Josh – In the summer of 1967, you came to St. Louis to camp out at my house, just as Dave Michelmore, Larry Dilg, and I were also using my house as a staging area for our departure to Mississippi. We were preparing to tutor black kids who were about to integrate white Mississippi schools that fall in the last year of the implementation of Brown v. Board of Education. I have no memory of exactly what you were doing in St. Louis or where you were headed.
The legend in my family, however, is that after the three of us took off for the long drive to the Deep South, you remained in residence for several days at my house. Your ebullience and warmth, of course, won over my family. But my mother and sister never got over your propensity to traipse through the house wearing only a towel, as you strided nobly from the shower in the hall bathroom to the back bedroom which you had staked out.
At this stage of life, you are entitled to fantasize that they were awestruck at the display of your hyper-masculine varisty crew physique.

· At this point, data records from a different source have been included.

Relaxed point defects in Sr2TiO4 (I4/mmm)

Each is one defect in a periodic cell, named by the atoms that it adds and removes. Nearby atoms may have rearranged, and its site needn't be the most stable one. Unless it was free, the lattice is the bulk crystal's, which may come from another functional.

One interstitial H atom (HO36Sr18Ti9, charge +1), loosely relaxed in r2SCAN:
64
Lattice="-5.8329 -5.8329 -6.2925 -5.8329 5.8329 -6.2925 5.8329 -5.8329 -6.2925" pbc="T T T"
H -5.012 -5.835 -17.099
O -3.884 -7.778 -14.562
O -7.771 -3.876 -14.563
O -3.885 -3.884 -14.563
Sr -1.962 -5.834 -14.406
Sr -1.99 -1.999 -14.422
Sr -5.844 -1.948 -14.405
Sr -5.808 -5.835 -14.316
Ti -3.88 -7.784 -12.556
O -1.944 -7.787 -12.572
O -3.891 -5.834 -12.557
O -0.014 -5.834 -12.591
O -5.832 -3.881 -12.568
Ti -3.88 -3.885 -12.555
O -1.944 -3.882 -12.57
O -7.797 -1.948 -12.562
O -3.886 -1.942 -12.586
Ti -7.805 -0.002 -12.527
O -9.793 -0.003 -12.308
Sr -1.942 -1.934 -10.758
Sr -1.941 -5.84 -10.734
Sr -5.821 -1.943 -10.739
O 0.014 -7.788 -10.594
O -3.869 -3.874 -10.59
O 0.002 -3.881 -10.593
O -7.688 -0.005 -10.575
O -3.866 0.002 -10.612
O -0.085 0.001 -10.446
O -5.728 -5.833 -8.33
O 1.952 -5.839 -8.274
O -5.835 -1.951 -8.269
O -1.938 -1.962 -8.27
O -5.833 1.949 -8.268
O -2.072 -5.83 -8.224
Sr 0 -3.888 -8.115
Sr -3.852 -3.843 -8.13
Sr 3.834 -3.837 -8.134
Sr -3.884 -0.004 -8.134
Sr -3.849 3.843 -8.134
O -0.012 -5.834 -6.309
Ti 1.925 -5.834 -6.304
O 3.92 -5.832 -6.324
O -5.832 -3.909 -6.307
O -1.963 -3.887 -6.272
O 1.947 -3.893 -6.291
O 0.001 -1.955 -6.277
Ti -5.836 -1.939 -6.299
O -3.886 -1.923 -6.291
Ti -1.935 -1.939 -6.305
O -1.927 -0.001 -6.293
Ti -5.835 1.936 -6.298
O -3.886 1.922 -6.296
Ti -1.936 1.935 -6.305
O -5.831 3.908 -6.304
Sr 3.893 -3.895 -4.463
Sr -3.891 0.008 -4.454
Sr -0.007 -0.004 -4.483
Sr 0.006 -3.891 -4.446
Sr -3.833 -3.73 -4.442
Sr -3.836 3.715 -4.438
O 1.96 -1.964 -4.299
O -1.962 -1.932 -4.293
O -1.953 1.932 -4.294
Ti -0.025 -0.002 -0.221

One interstitial H atom (HO36Sr18Ti9, charge -1), loosely relaxed in r2SCAN:
64
Lattice="-5.8329 -5.8329 -6.2925 -5.8329 5.8329 -6.2925 5.8329 -5.8329 -6.2925" pbc="T T T"
O -5.822 -5.831 -16.908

However, the punch line of the family legend actually relates more to the display of unparalleled New Rochelle chutzpah.
Either way, your out-sized persona left an indelible mark on my family, just as you have with me – with your endless empathy, your keen intelligence, your lifelong commitment to walk the talk, your unsanctimonious pretension-puncturing humor, and your salt of the earth grin.
It was wonderful to see you in California for the last big round number birthday, and my thoughts are with you and Jill every day now.